*Work instructions*
A stretch of the entries below is to be set down exactly, running from the line with "When tetragonal Ti2CS2" through the line with "When monoclinic Pb2MoO5", both included, and no other line.

*Entries shown*
Simulation summary

When tetragonal Ti2CS2 [I4/mmm] (+0.5% biaxial strain parallel to (001)) is calculated with LDA (VWN) (remark: doubtful), the density of states within about 0.2 eV of the Fermi energy is 0.292 states/eV per atom.
We ran DFT-LDA on InAlN2 [Pmc21] and found that its atomic volume is 12.5 Å3/atom.
When monoclinic Pb2MoO5 [C2/m] is calculated with DFT (r2SCAN), the lowest optical phonon frequency at Γ (imaginary shown as negative) is 35.05 cm-1, the average high-frequency dielectric constant is 4.387 and the directionally averaged long-wavelength refractive index is 2.095. Experimentally, it has a refractive index of 2.18 (single crystal, at 633 nm).
We ran DFT (PBE) on cubic TaRu2 [Fd-3m] and found that its density of states within about 0.2 eV of the Fermi energy is 1.241 states/eV per atom.
We ran DFT (PBEsol) on orthorhombic CdCO3 [Pnma] (same cell size and shape as SrCO3) and found that its calculated energy gap is 2.28 eV.
When triclinic SnSiGeO6 [P1] ((001) biaxial strain, ε∥ = -4.5%, ε⊥ = 0) is calculated with DFT (PBE) (remark: doubtful), the hole eff. mass (directional harmonic avg.) is 4.866 m₀.
We ran DFT-LDA on Ga2AlPAs2 [I-4m2] and found that its CBM effective mass is 0.06 m₀.
We ran HSE06@PBE on Ga5P2AsSb2 [Cm] and found that its calculated smallest direct gap is 1.094 eV.
When tetragonal MnF2 [P42/mnm] (same cell size and shape as CuF2) is calculated with DFT (PBEsol), the net magnetization is 1.67 μB/atom.
When monoclinic ordered Sn0.25Ge0.75O2 [P2] is calculated with DFT (PBEsol) (remark: doubtful), the hole eff. mass (directional harmonic avg.) is 2.115 m₀.
We ran DFT (PBE) on PbZn6S7 [R3m] and found that its mass density is 4.464 g/cm³, its average nearest-neighbor distance is 2.391 Å, its lattice constant a is 3.888 Å, its c is 70.23 Å and its mean bond length between the Zn site and its 4 nearest neighbours is 2.370 Å.
When monoclinic BaAl2ZrO6 [P21/m] (external pressure of 3 GPa) is calculated with rigid-ion Morse (force field), the atomic volume is 12.9 Å3/atom.
We ran r2SCAN+rVV10 on Ge4SSe3 [Pm] and found that its calculated smallest direct gap is 1.176 eV.
We ran PET-MAD-S 1.6 (machine-learned potential) on rhombohedral ZnSnN2 [R3m] (remark: without LO-TO splitting) and found that its highest-frequency Γ mode without LO–TO splitting is 658 cm-1.
When tetragonal TlInClBr [P4mm] (-1% uniaxial deformation along [001]) is calculated with DFT-LDA, the calculated smallest direct gap is 0.977 eV.
We ran optB88-vdW on rhombohedral ordered AsSbS1.5Se1.5 [R3m] (external pressure of 1 GPa) and found that its hole eff. mass (directional harmonic avg.) is 0.564 m₀.
We ran DFT (PBE) on GdGa3B4O12 [R32] and found that its mass density is 4.984 g/cm³, its average nearest-neighbor distance is 1.520 Å, its lattice constant a is 9.572 Å, its c is 7.579 Å and its mean bond length between the Gd site and its 6 nearest neighbours is 2.373 Å.
When YGaN2 [P3m1] (-2.4% biaxial strain in the (0001) plane) is calculated with hybrid DFT (HSE06), the calculated energy gap is 2.23 eV.
We ran DFT (PBEsol) on orthorhombic ordered HfSn0.5Si0.5O4 [Imm2] (remark: doubtful: it includes the strain energy of another functional's geometry) and found that its configurational energy (Cmm2 ordering taken as zero) is -10.99 meV per atom.
We ran DFT (PBEsol) on LaY2LuO6 [Pm] (+2.25% shear strain between [001] and [010]) and found that its strain energy is 1.121 meV per atom and its tangential stress is 1.163 GPa.
When a two-dimensional crystal of GeSe (biaxially strained in plane by -0.8%) is calculated with HSE06@PBE, the IP is 4.24 eV.
When trigonal ordered Ga0.5In0.25Al0.25Sb [P3m1] is calculated with PBE+D3, the lowest optical phonon frequency at Γ (imaginary shown as negative) is 29.02 cm-1.
When MnP-type NiSi [Pnma] (-1.5% biaxial strain parallel to (001)) is calculated with LAK, the calculated energy gap is 0.00 eV. In the lab, unstrained NiSi (Pnma) shows a band gap of 0 eV (a metal, no gap).
We ran PW91 on rutile PdO2 (external pressure of 4 GPa) and found that its atomic volume is 10.9 Å3/atom.
We ran DFT (PBE) on skutterudite CoP3 (+1.5% biaxial strain parallel to (111)) and found that its strain energy is 6.082 meV per atom and its avg. in-plane stress (+ = tension) is 4.569 GPa.
We ran DFT (PBEsol) on orthorhombic Ti3MoAl8 [Imm2] and found that its density of states within about 0.4 eV of the Fermi energy is 0.564 states/eV per atom.
When Cs3YBr6 [Fm-3m] (at 1.5 GPa) is calculated with DFT-LDA, the atomic volume is 39.3 Å3/atom.
When FeMnB2 [I-4m2] is calculated with DFT (PBEsol), the density of states within about 0.2 eV of the Fermi energy is 0.717 states/eV per atom, the spin polarisation in the vicinity of the Fermi level is -7.55 % and the maximum spin magnetic moment on a single atom is 1.595 μB.
When tetragonal ordered Ta0.5Nb0.5Te4 [P422] is calculated with PET-MAD-S 1.6 (machine-learned potential) (remark: without LO-TO splitting), the highest-frequency Γ mode without LO–TO splitting is 201 cm-1.
We ran MACE-MPA-0 (machine-learned potential) on trigonal RuRh2Ni [P3m1] and found that its K0 is 260 GPa.
We ran DFT (PBEsol) on a two-dimensional crystal of CdH2O2 (remark: without LO-TO splitting) and found that its highest-frequency Γ mode without LO–TO splitting is 3773 cm-1.
When In2MoO6 [P42/mnm] is calculated with DFT (r2SCAN), the lowest optical phonon frequency at Γ (imaginary shown as negative) is 62.75 cm-1.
Simulation summary

Formula; Case; Method; Remark; Result
Si(100)-(2×1), with one F on each dimer atom; one impact of a neutral 5 eV Cl atom, incident along the normal, on a line that passes 1.31 Å from Si 2.5 Å below the top and 0.63 Å from Si 3.9 Å below the top, slab at 0 K, depths below the host's highest atom, negative above it; r²SCAN molecular dynamics; one trajectory, not a mean; "nearest-neighbor distance of the projectile at t = 73.8 fs 2.68 Å; nearest-neighbor distance of the projectile at t = 86.4 fs 2.36 Å; nearest-neighbor distance of the projectile at t = 97.7 fs 2.11 Å; nearest-neighbor distance of the projectile at t = 106.5 fs 2.12 Å; nearest-neighbor distance of the projectile at t = 175.5 fs 2.47 Å; nearest-neighbor distance of the projectile at t = 229.5 fs 2.43 Å"
clean W(100); one impact of a neutral 25 eV He atom, θ = 0° from the surface normal, impact parameters b_1 = 1.87 Å and b_2 = 1.94 Å (both top-layer W), T_slab = 0 K, depth = 0 at the topmost host atom, negative above; r²SCAN molecular dynamics; one trajectory, not a mean; "nearest-neighbor distance of the projectile at t = 0.4 fs 3.51 Å; nearest-neighbor distance of the projectile at t = 2.3 fs 2.98 Å; nearest-neighbor distance of the projectile at t = 4.1 fs 2.51 Å; nearest-neighbor distance of the projectile at t = 6.1 fs 2.13 Å; nearest-neighbor distance of the projectile at t = 8 fs 1.90 Å; nearest-neighbor distance of the projectile at t = 10.2 fs 1.27 Å"
rearranged form of amorphous SiO2 with F; one impact of a neutral 25 eV Ar atom, incident along the normal, on a line that passes 0.56 Å from F 1.4 Å below the top and 0.92 Å from Si 2.3 Å below the top, slab at 0 K, depths below the host's highest atom, negative above it; r²SCAN molecular dynamics; "one trajectory, not a mean; a learned potential made the glass"; "nearest-neighbor distance of the projectile at t = 1.2 fs 3.25 Å; nearest-neighbor distance of the projectile at t = 7.1 fs 2.61 Å; nearest-neighbor distance of the projectile at t = 13.1 fs 2.00 Å; nearest-neighbor distance of the projectile at t = 19.8 fs 1.61 Å; nearest-neighbor distance of the projectile at t = 30.8 fs 1.93 Å; nearest-neighbor distance of the projectile at t = 48 fs 2.14 Å"
uncovered (-111) face of HfO2 in the monoclinic phase; one impact of a neutral 5 eV O atom, incident along the normal, aimed at a point 0.1 Å from the highest Hf atom, on a line that passes 1.69 Å from O at the top and 0.10 Å from Hf 0.9 Å below the top, slab at 0 K, depths below the host's highest atom, negative above it; r²SCAN molecular dynamics; one trajectory, not a mean; "nearest-neighbor distance of the projectile at t = 1.2 fs 3.58 Å; nearest-neighbor distance of the projectile at t = 9.2 fs 3.04 Å; nearest-neighbor distance of the projectile at t = 17.1 fs 2.54 Å; nearest-neighbor distance of the projectile at t = 24.7 fs 2.10 Å; nearest-neighbor distance of the projectile at t = 34.5 fs 1.53 Å; nearest-neighbor distance of the projectile at t = 45.4 fs 1.51 Å"
(0001) facet of a graphite crystal; one impact of a neutral 56 eV Ar atom, incident along the normal, aimed at a point 0.1 Å from the highest C atom, on a line that passes 0.10 Å from C at the top and 1.36 Å from C at the top, slab at 0 K, depths below the host's highest atom, negative above it; r²SCAN molecular dynamics; one trajectory, not a mean; "nearest-neighbor distance of the projectile at t = 31.7 fs 2.16 Å; nearest-neighbor distance of the projectile at t = 70 fs 2.04 Å; nearest-neighbor distance of the projectile at t = 90.1 fs 2.40 Å; nearest-neighbor distance of the projectile at t = 104.1 fs 2.96 Å; nearest-neighbor distance of the projectile at t = 117.2 fs 3.41 Å; nearest-neighbor distance of the projectile at t = 130.4 fs 3.76 Å"
NH2- and NH-terminated a-Si3N4 (rearranged structure); one impact of a neutral 50 eV Ar atom, perpendicular impact on a slab at 0 K, lateral offsets of 1.12 Å from N lying 4.2 Å below the uppermost host atom and 0.41 Å from Si lying 5.2 Å below it, depth negative above that atom; r²SCAN molecular dynamics; "one trajectory, not a mean; a learned potential made the glass"; nearest-neighbor distance of the projectile at t = 380.1 fs 3.10 Å
clean Pt(111); one impact of a neutral 6.8 eV Xe atom, projectile launched 30° from the normal, aimed to miss one top-layer platinum atom by 1.24 Å and another by 1.32 Å, 0 K substrate, depths taken from the highest host atom, negative above it; r²SCAN molecular dynamics; one trajectory, not a mean; "nearest-neighbor distance of the projectile at t = 1.3 fs 4.45 Å; nearest-neighbor distance of the projectile at t = 24 fs 3.76 Å; nearest-neighbor distance of the projectile at t = 44.4 fs 3.15 Å; nearest-neighbor distance of the projectile at t = 64.9 fs 2.56 Å; nearest-neighbor distance of the projectile at t = 87.6 fs 2.12 Å; nearest-neighbor distance of the projectile at t = 93 fs 2.11 Å"
clean Cu(111); one impact of a neutral 25 eV H atom, perpendicular incidence, nominal impact point 0.1 Å from the topmost Cu, incidence axis 0.10 Å from Cu in the top layer and 1.36 Å from Cu 2.1 Å below that layer, T_s = 0 K, depth zero at the host's topmost atom and increasing into the bulk; r²SCAN molecular dynamics; "the pseudopotentials make the closest collision's repulsion too high; one trajectory, not a mean; leaves out the loss to the electrons, which may be larger"; "nearest-neighbor distance of the projectile at t = 5.3 fs 1.75 Å; nearest-neighbor distance of the projectile at t = 6.2 fs 2.40 Å"
MoS2 monolayer; one impact of a neutral 25 eV Ar atom, incident along the normal, on a line that passes 0.98 Å from S at the top and 1.12 Å from Mo 1.6 Å below the top, slab at 0 K, depths below the host's highest atom, negative above it; r²SCAN molecular dynamics; one trajectory, not a mean; "nearest-neighbor distance of the projectile at t = 1.2 fs 3.70 Å; nearest-neighbor distance of the projectile at t = 7.1 fs 3.08 Å; nearest-neighbor distance of the projectile at t = 13.1 fs 2.48 Å; nearest-neighbor distance of the projectile at t = 19.3 fs 1.96 Å; nearest-neighbor distance of the projectile at t = 26.6 fs 1.73 Å; nearest-neighbor distance of the projectile at t = 39.6 fs 2.01 Å"
clean Mo(110); one impact of a neutral 15 eV Ar atom, incidence: normal, impact parameters: 0.87 Å (first-layer Mo) and 0.84 Å (Mo, 2.1 Å deep), slab temperature: 0 K, depth origin: topmost host atom, positive downward; r²SCAN molecular dynamics; one trajectory, not a mean; "nearest-neighbor distance of the projectile at t = 49.4 fs 2.16 Å; nearest-neighbor distance of the projectile at t = 63.6 fs 2.31 Å; nearest-neighbor distance of the projectile at t = 76.3 fs 2.60 Å; nearest-neighbor distance of the projectile at t = 88.3 fs 3.05 Å; nearest-neighbor distance of the projectile at t = 111.8 fs 4.00 Å; nearest-neighbor distance of the projectile at t = 123.4 fs 4.37 Å"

*Worked solution*
When tetragonal Ti2CS2 [I4/mmm] (+0.5% biaxial strain parallel to (001)) is calculated with LDA (VWN) (remark: doubtful), the density of states within about 0.2 eV of the Fermi energy is 0.292 states/eV per atom.
We ran DFT-LDA on InAlN2 [Pmc21] and found that its atomic volume is 12.5 Å3/atom.
When monoclinic Pb2MoO5 [C2/m] is calculated with DFT (r2SCAN), the lowest optical phonon frequency at Γ (imaginary shown as negative) is 35.05 cm-1, the average high-frequency dielectric constant is 4.387 and the directionally averaged long-wavelength refractive index is 2.095. Experimentally, it has a refractive index of 2.18 (single crystal, at 633 nm).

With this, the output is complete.